A turning point for the neighborhood was five days of disturbances in July 1990 ignited by the killing of Jose (Kiko) Garcia, a drug suspect, by Officer Michael O'Keefe during a scuffle. Although the officer was cleared of any wrongdoing, the killing raised the suspicions of many residents that the police were abusive and corrupt.
At the time, crime seemed boundless, and the influx of young immigrants had overwhelmed the already-crowded schools. Many had turned to the drug trade.
"I felt that perhaps we were threatened in a way we never were before," said Guillermo Linares, who in 1991 became the first Dominican immigrant elected to the City Council. "It was overwhelming to see people standing on the street and knowing that there is something going on that is not right and that the only way to confront it is if the whole community comes together to confront it."
The disturbances, with overturned cars aflame and the police under attack from flying rocks and bottles, opened a pressure valve in Washington Heights. Since then, residents' requests for more officers have been answered, and community and police officials have tried to erase stereotypes of all cops as corrupt thugs and all young immigrants as gun-packing drug dealers.
The redoubled focus on Washington Height's youths can be seen daily behind the battered brown doors of P.S. 143, where an after-school program of athletics, academics and crafts attracts hundreds of young people, from pre-teen students to former convicts wearing gang beads.
"This becomes like a surrogate home for these kids," said Eddie Silverio, a program director.

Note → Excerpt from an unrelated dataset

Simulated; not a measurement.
{"material": "amorphous SiO₂/largely crystalline HfO₂ with an oxide layer of 75% Yb and 25% Sr", "family": "dipole layers between amorphous silica and largely crystalline hafnia", "design": {"dopant": "Yb", "codopant": "Sr", "share": 25}, "added_cations_1e14_per_cm2": {"Sr": 1.81, "Yb": 5.44}, "method": "Learned potentials made this structure. NEP89 quenched the two films, and PET-MAD relaxed them, and then, with every mass set to 25 u, melted the middle of the stack at 5000 K, held it at 3200 K for 4.5 ps, cooled it to 1400 K in 9 ps and then to 100 K, and relaxed it. r²SCAN in VASP at 420 eV (PAW, Γ point, dipole correction) then relaxed it for up to 12 steps, towards 0.12 eV/Å. Atoms tagged 0 stayed where the potentials put them, and those tagged 2 moved as one body. A threshold shift is the vacuum step of a blank, which is the same stack with a layer of HfO₂, less this stack's. The learned potential is poor for open 4f shells, so it melted Lu in place of Yb, and only the DFT relaxation tells the two apart. There Yb is trivalent, with its 4f electrons held in the core, so their levels are left out of the gap. Our DFT code has no PAW file of Eu, Gd or Yb with 4f in the core, so VASP calculated these cells. The undoped ones are our DFT code's.", "check_against_measurements": "This method missed its check: for six elements, differences between mean shifts were 0.32 V off, where 0.25 was allowed and predicting no change gives 0.44. That supports a large change's direction, and not its size. The other quantities are unchecked. Measured with Sr alone, in other stacks: the most negative of five caps of unknown dose (Kirsch et al., Applied Physics Letters, 2008), whose shifts were 0.25 to 0.6 V in size (Sivasubramani et al., VLSI Symposium 2007). No measured shift was compared for Yb.", "limits": "There is no silicon channel, gate metal or fixed charge, and the layer was put at the interface by hand. The potentials have no explicit long-range electrostatics. PET-MAD's energies favour large dipoles more than r²SCAN's do, so it probably exaggerates differences between layers. The slab's free faces can set its gap. The melt's height is fixed by an assumed volume for each oxide, which the added thickness mostly repeats.", "note": "This is one small glass. Its step scatters from glass to glass by 0.6 to 1.2 V, depending on the layer, so only the mean of many is a prediction. A state's shares are of its weight inside VASP's PAW spheres, and another division would give other shares.", "zero_of_the_shifts": "The blank only adds HfO₂ to HfO₂, which should shift nothing, yet its vacuum step lies 0.26 ± 0.05 V from that of the stack with no layer, for an unknown cause. So the zero of these shifts is unsure by about that much, and those from the blank were mostly more negative than the measured ones.", "threshold_shift_of_all_cells_V": {"mean": -0.468, "standard_error": 0.078, "cells": 127, "mean_from_the_stack_with_no_layer": -0.205}, "r2SCAN": {"vacuum_step_hafnia_less_silica_eV": -0.465, "slab_gap_eV": 4.381, "highest_filled_state_shares": {"O": 0.92, "Si": 0.0, "Hf": 0.03, "Yb": 0.05, "Sr": 0.0}, "lowest_empty_state_shares": {"O": 0.28, "Si": 0.06, "Hf": 0.43, "Yb": 0.2, "Sr": 0.02}, "threshold_shift_V": -1.462, "largest_force_left_eV_per_angstrom": 0.113, "dopants": {"Sr": {"effective_coordination_number": 5.58, "oxygen_bond_angstrom": 2.602, "share_of_its_oxygens_on_Si": 0.92, "share_of_its_oxygens_on_Hf": 0.08}, "Yb": {"effective_coordination_number": 5.38, "oxygen_bond_angstrom": 2.216, "share_of_its_oxygens_on_Si": 0.5, "share_of_its_oxygens_on_Hf": 0.54}}, "Si_O_Si_bridges": 40, "oxygens_on_one_Si": 16, "O_O_bonds": 0}, "structure_from_the_learned_potentials": {"cell_angstrom": [10.5, 10.5, 29.0], "elements": "O O O O Si O O Si Si Si O O Si O O O O Si Si O O O O O Si Si O Si O O O O O Si Si Si O Si Si Si Si O O O O O O Si O O O O O O O O O O Si Si Si O O Si O O Si O O O Si O O O O O Hf O O Hf O O O O Hf O O O O O O O Hf O Hf O Hf O O Hf O O Hf Hf Hf Hf O Hf Hf O O Hf O O Hf O O O O O O Hf Hf O Hf O O O O O Hf Hf Hf O O Hf O Hf O O Hf O O O Yb O O Yb Yb O O O O Sr O O Yb O O Yb Sr O Yb", "tags": "1011010000011000100100010110010101111111100011011001010111101110100100012111122221221221111122111222111211122112121221212111211212122222122112221111111111111111111", "positions_angstrom": [[2.452, 5.919, 10.499], [8.428, 9.501, 7.431], [1.343, 2.692, 9.515], [2.671, 5.65, 15.041], [6.46, 1.243, 5.955], [8.971, 8.457, 11.922], [7.334, 5.438, 5.672], [0.918, 10.482, 6.469], [5.293, 10.36, 8.2], [8.407, 6.592, 6.13], [3.147, 2.494, 6.038], [7.8, 2.917, 10.785], [8.676, 9.297, 10.578], [2.041, 4.934, 6.008], [6.105, 4.55, 7.922], [6.341, 0.931, 7.547], [5.163, 10.325, 9.815], [0.314, 2.493, 8.282], [7.405, 8.448, 8.127], [2.233, 1.895, 11.974], [0.814, 1.424, 7.191], [8.409, 8.034, 5.3], [5.873, 8.886, 7.738], [4.878, 5.512, 9.959], [0.693, 5.272, 6.876], [4.947, 9.543, 11.253], [3.837, 10.332, 12.191], [3.574, 0.929, 6.083], [9.287, 2.164, 8.675], [5.268, 2.967, 9.99], [3.861, 0.274, 7.559], [6.258, 9.325, 12.181], [2.281, 0.068, 5.571], [1.033, 9.466, 9.271], [3.928, 6.416, 10.957], [10.05, 7.09, 12.116], [5.745, 2.393, 18.122], [1.273, 6.65, 9.675], [8.853, 1.833, 10.258], [1.426, 4.863, 15.759], [3.259, 1.148, 13.017], [7.872, 6.982, 7.622], [10.147, 10.115, 5.52], [5.003, 0.852, 5.285], [8.189, 0.367, 10.752], [1.836, 8.171, 9.698], [0.218, 3.897, 7.54], [6.22, 2.997, 11.369], [1.679, 0.227, 10.026], [9.927, 5.966, 6.105], [1.153, 6.205, 8.103], [6.103, 4.287, 12.322], [7.592, 0.254, 5.294], [4.413, 8.008, 10.825], [3.555, 4.084, 8.049], [7.886, 2.528, 14.171], [6.486, 5.733, 14.749], [5.913, 1.624, 12.111], [1.281, 1.627, 10.737], [6.264, 4.364, 6.29], [7.074, 5.845, 16.299], [10.001, 9.431, 9.724], [0.807, 7.541, 12.937], [4.898, 4.13, 8.962], [10.208, 1.748, 11.187], [6.743, 2.852, 5.84], [3.355, 4.049, 6.423], [10.398, 6.605, 10.538], [0.94, 9.397, 7.673], [4.732, 4.597, 5.734], [8.635, 9.6, 5.822], [7.557, 8.465, 9.742], [4.55, 9.427, 21.9], [8.193, 9.541, 17.98], [5.64, 9.492, 18.129], [3.206, 4.076, 19.919], [9.716, 0.65, 18.465], [7.319, 0.681, 23.66], [2.021, 9.425, 21.694], [0.779, 2.427, 23.282], [7.319, 7.683, 23.671], [8.978, 6.002, 12.668], [7.319, 4.176, 23.666], [4.876, 4.181, 23.708], [4.473, 0.678, 18.449], [4.876, 7.675, 23.711], [4.554, 2.429, 21.895], [5.942, 7.533, 19.563], [5.904, 0.682, 19.944], [3.479, 5.905, 18.111], [8.396, 4.034, 20.002], [4.009, 2.459, 13.732], [6.024, 2.428, 23.288], [9.798, 9.427, 21.903], [4.532, 4.115, 18.196], [5.882, 4.255, 19.733], [7.112, 2.424, 19.613], [4.877, 0.68, 23.711], [7.27, 5.936, 21.71], [6.023, 9.427, 23.292], [8.778, 5.944, 18.397], [3.096, 7.683, 20.008], [3.349, 2.016, 15.702], [0.774, 5.928, 23.284], [1.755, 2.404, 19.537], [1.72, 9.319, 19.539], [3.108, 9.456, 18.103], [3.436, 7.677, 22.179], [6.018, 5.928, 23.292], [0.67, 4.175, 19.672], [1.04, 5.325, 17.344], [8.683, 7.679, 22.193], [3.185, 2.35, 17.949], [7.269, 9.429, 21.706], [7.144, 5.834, 19.592], [4.553, 5.93, 21.892], [10.131, 4.181, 23.713], [10.465, 4.876, 15.062], [2.072, 7.681, 23.658], [7.124, 0.177, 15.093], [9.799, 5.931, 21.898], [1.866, 5.787, 19.41], [6.972, 9.433, 19.665], [3.146, 0.715, 20.035], [3.439, 4.179, 22.176], [8.273, 2.116, 17.844], [0.393, 2.194, 17.98], [2.026, 2.43, 21.694], [8.458, 7.879, 20.016], [2.072, 4.174, 23.651], [4.352, 7.764, 18.172], [3.441, 0.678, 22.177], [8.687, 4.18, 22.191], [10.132, 0.679, 23.711], [9.802, 2.431, 21.899], [0.778, 9.425, 23.284], [0.629, 7.448, 19.332], [8.689, 0.679, 22.188], [2.072, 0.676, 23.648], [7.842, 7.317, 16.444], [9.41, 7.836, 18.228], [2.023, 5.934, 21.698], [10.13, 7.676, 23.715], [7.274, 2.433, 21.705], [6.799, 2.169, 16.082], [4.816, 0.783, 16.382], [0.641, 0.601, 19.91], [8.636, 4.496, 14.189], [4.583, 4.664, 14.068], [4.722, 7.937, 16.206], [1.88, 3.3, 15.761], [8.43, 0.677, 20.064], [7.986, 4.46, 16.319], [6.763, 6.791, 12.071], [4.162, 6.211, 12.55], [4.799, 3.575, 16.022], [6.51, 9.082, 16.24], [2.626, 0.536, 14.382], [0.239, 9.462, 17.951], [7.397, 0.666, 13.1], [2.776, 7.93, 14.167], [6.069, 5.675, 17.604], [9.736, 4.06, 17.944]]}, "structure_after_r2SCAN": {"cell_angstrom": [10.5, 10.5, 29.0], "elements": "O O O O Si O O Si Si Si O O Si O O O O Si Si O O O O O Si Si O Si O O O O O Si Si Si O Si Si Si Si O O O O O O Si O O O O O O O O O O Si Si Si O O Si O O Si O O O Si O O O O O Hf O O Hf O O O O Hf O O O O O O O Hf O Hf O Hf O O Hf O O Hf Hf Hf Hf O Hf Hf O O Hf O O Hf O O O O O O Hf Hf O Hf O O O O O Hf Hf Hf O O Hf O Hf O O Hf O O O Yb O O Yb Yb O O O O Sr O O Yb O O Yb Sr O Yb", "tags": "1011010000011000100100010110010101111111100011011001010111101110100100012111122221221221111122111222111211122112121221212111211212122222122112221111111111111111111", "positions_angstrom": [[2.434, 5.82, 10.489], [8.428, 9.501, 7.431], [1.33, 2.683, 9.521], [2.63, 5.286, 14.738], [6.46, 1.243, 5.955], [8.952, 8.353, 11.926], [7.334, 5.438, 5.672], [0.918, 10.482, 6.469], [5.293, 10.36, 8.2], [8.407, 6.592, 6.13], [3.147, 2.494, 6.038], [7.721, 2.794, 10.698], [8.696, 9.145, 10.545], [2.041, 4.934, 6.008], [6.105, 4.55, 7.922], [6.341, 0.931, 7.547], [5.159, 10.244, 9.794], [0.314, 2.493, 8.282], [7.405, 8.448, 8.127], [2.188, 1.793, 11.933], [0.814, 1.424, 7.191], [8.409, 8.034, 5.3], [5.873, 8.886, 7.738], [4.896, 5.445, 9.978], [0.693, 5.272, 6.876], [4.898, 9.384, 11.17], [3.74, 10.135, 12.048], [3.574, 0.929, 6.083], [9.287, 2.164, 8.675], [5.207, 2.854, 9.88], [3.861, 0.274, 7.559], [6.181, 9.074, 12.107], [2.281, 0.068, 5.571], [1.022, 9.383, 9.261], [3.901, 6.326, 10.949], [10.019, 6.947, 12.116], [5.842, 1.737, 17.792], [1.271, 6.593, 9.683], [8.828, 1.754, 10.219], [1.415, 4.491, 15.482], [3.182, 0.921, 12.889], [7.872, 6.982, 7.622], [10.147, 10.115, 5.52], [5.003, 0.852, 5.285], [8.246, 0.233, 10.66], [1.851, 8.111, 9.706], [0.218, 3.897, 7.54], [6.139, 2.742, 11.262], [1.56, 0.192, 9.994], [9.927, 5.966, 6.105], [1.153, 6.205, 8.103], [5.978, 4.013, 12.22], [7.592, 0.254, 5.294], [4.349, 7.891, 10.698], [3.555, 4.084, 8.049], [7.873, 2.097, 13.874], [6.577, 5.218, 14.506], [5.915, 1.319, 11.918], [1.218, 1.595, 10.712], [6.264, 4.364, 6.29], [7.189, 5.244, 16.029], [9.994, 9.199, 9.666], [0.757, 7.391, 12.964], [4.898, 4.13, 8.962], [10.156, 1.743, 11.181], [6.743, 2.852, 5.84], [3.355, 4.049, 6.423], [10.389, 6.518, 10.529], [0.94, 9.397, 7.673], [4.732, 4.597, 5.734], [8.635, 9.6, 5.822], [7.529, 8.371, 9.736], [4.686, 8.7, 21.474], [8.389, 8.805, 17.581], [5.808, 8.813, 17.708], [3.338, 3.409, 19.572], [9.865, -0.078, 18.052], [7.454, -0.046, 23.234], [2.157, 8.699, 21.268], [0.914, 1.701, 22.856], [7.454, 6.957, 23.246], [8.946, 5.828, 12.593], [7.454, 3.45, 23.24], [5.011, 3.455, 23.283], [4.615, -0.027, 18.044], [5.011, 6.949, 23.285], [4.69, 1.703, 21.469], [6.081, 6.881, 19.202], [6.057, -0.032, 19.517], [3.56, 5.223, 17.719], [8.562, 3.302, 19.592], [4.024, 2.152, 13.593], [6.159, 1.701, 22.863], [9.933, 8.7, 21.477], [4.656, 3.474, 17.928], [6.056, 3.582, 19.38], [7.252, 1.716, 19.222], [5.012, -0.047, 23.285], [7.406, 5.21, 21.285], [6.158, 8.7, 22.866], [8.88, 5.244, 18.053], [3.26, 6.982, 19.594], [3.379, 1.613, 15.536], [0.909, 5.201, 22.859], [1.861, 1.704, 19.154], [1.888, 8.634, 19.133], [3.278, 8.721, 17.681], [3.571, 6.951, 21.754], [6.154, 5.202, 22.866], [0.851, 3.51, 19.174], [0.912, 5.101, 16.987], [8.818, 6.953, 21.768], [3.307, 1.679, 17.667], [7.404, 8.702, 21.281], [7.282, 5.18, 19.229], [4.688, 5.203, 21.466], [10.267, 3.455, 23.287], [10.513, 4.296, 14.684], [2.208, 6.954, 23.232], [7.3, -0.317, 14.9], [9.934, 5.205, 21.473], [1.985, 5.167, 19.04], [7.145, 8.734, 19.249], [3.278, -0.032, 19.618], [3.574, 3.452, 21.751], [8.394, 1.424, 17.464], [0.506, 1.49, 17.603], [2.161, 1.704, 21.268], [8.597, 7.161, 19.61], [2.208, 3.448, 23.225], [4.543, 7.053, 17.779], [3.576, -0.049, 21.751], [8.822, 3.453, 21.766], [10.268, -0.047, 23.286], [9.937, 1.705, 21.473], [0.913, 8.699, 22.858], [0.758, 6.815, 19.091], [8.825, -0.048, 21.763], [2.208, -0.051, 23.222], [8.051, 6.657, 16.119], [9.631, 7.079, 17.841], [2.158, 5.208, 21.272], [10.265, 6.949, 23.29], [7.41, 1.707, 21.279], [6.88, 1.648, 15.799], [4.836, 0.255, 16.004], [0.776, -0.113, 19.492], [8.643, 4.046, 13.864], [4.579, 4.358, 13.952], [4.937, 7.283, 15.821], [1.987, 2.99, 15.744], [8.581, -0.042, 19.647], [8.047, 3.828, 16.01], [6.719, 6.508, 11.958], [4.198, 6.1, 12.52], [4.868, 3.105, 15.818], [6.761, 8.442, 15.879], [2.497, 0.282, 14.214], [0.429, 8.742, 17.545], [7.408, 0.278, 12.905], [2.8, 7.674, 14.185], [6.163, 5.118, 17.314], [9.827, 3.368, 17.593]]}, "run_times": ["melt and quench of 2 cells with the learned potential PET-MAD, 64 runs (163 atoms): 2,283 to 5,986 s each on 4 vCPUs (AMD EPYC, Intel Xeon).", "r²SCAN relaxation in VASP, 127 runs (163 atoms): 1,312 to 5,011 s each on 16 vCPUs (AMD EPYC, Intel Xeon).", "HSE06 single point in VASP, 4 runs (163 atoms): 970 to 1,998 s each on 16 vCPUs (AMD EPYC)."]}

At the school on a recent night, Mr. Silverio asked Mr. Cabero about the 10 closest friends he had before he went to prison. "Those 10 people," Mr. Cabero said, "are now behind the walls of Sing Sing, Attica . . . "
Mr. Silverio motioned to another man in the room that night. Milton Martinez, 28, who described himself as the leader of the Netas gang in Washington Heights, is a former drug dealer who has served sentences for robbery and attempted murder. Released this fall, he swears he is a changed man.
Mr. Silviero said reducing crime permanently may require more than just putting people in prison and putting more police officers on the street, especially in neighborhoods where the economy is fragile and money for youth programs is scarce.
"There are no jobs," Mr. Silverio said. "What's Milton going to do to survive?"
Only in Manhattan have the numbers of felonies against people -- homicides, robberies and assaults -- fallen below the levels reported in 1985. In Staten Island and Queens, which have relatively low crime rates, the rates are far above the levels of the mid-1980's, 33 percent higher in Staten Island, 18 percent higher in Queens. And in all boroughs except Manhattan, the homicide rate is above the level reported in 1985, with Queens recording an increase of more than 40 percent through the decade.
PROPERTY FELONIES
Crimes against property, like burglary and auto theft, are also down the most in Manhattan. Since 1985 burglaries have fallen by a third in Manhattan and by almost as much in Brooklyn. Auto thefts skyrocketed from 1985 to 1990, with Queens, the Bronx and Brooklyn posting increases of greater than 90 percent. Since 1990, car thefts have declined, but by not nearly as much, and remain 20 percent higher than a decade before.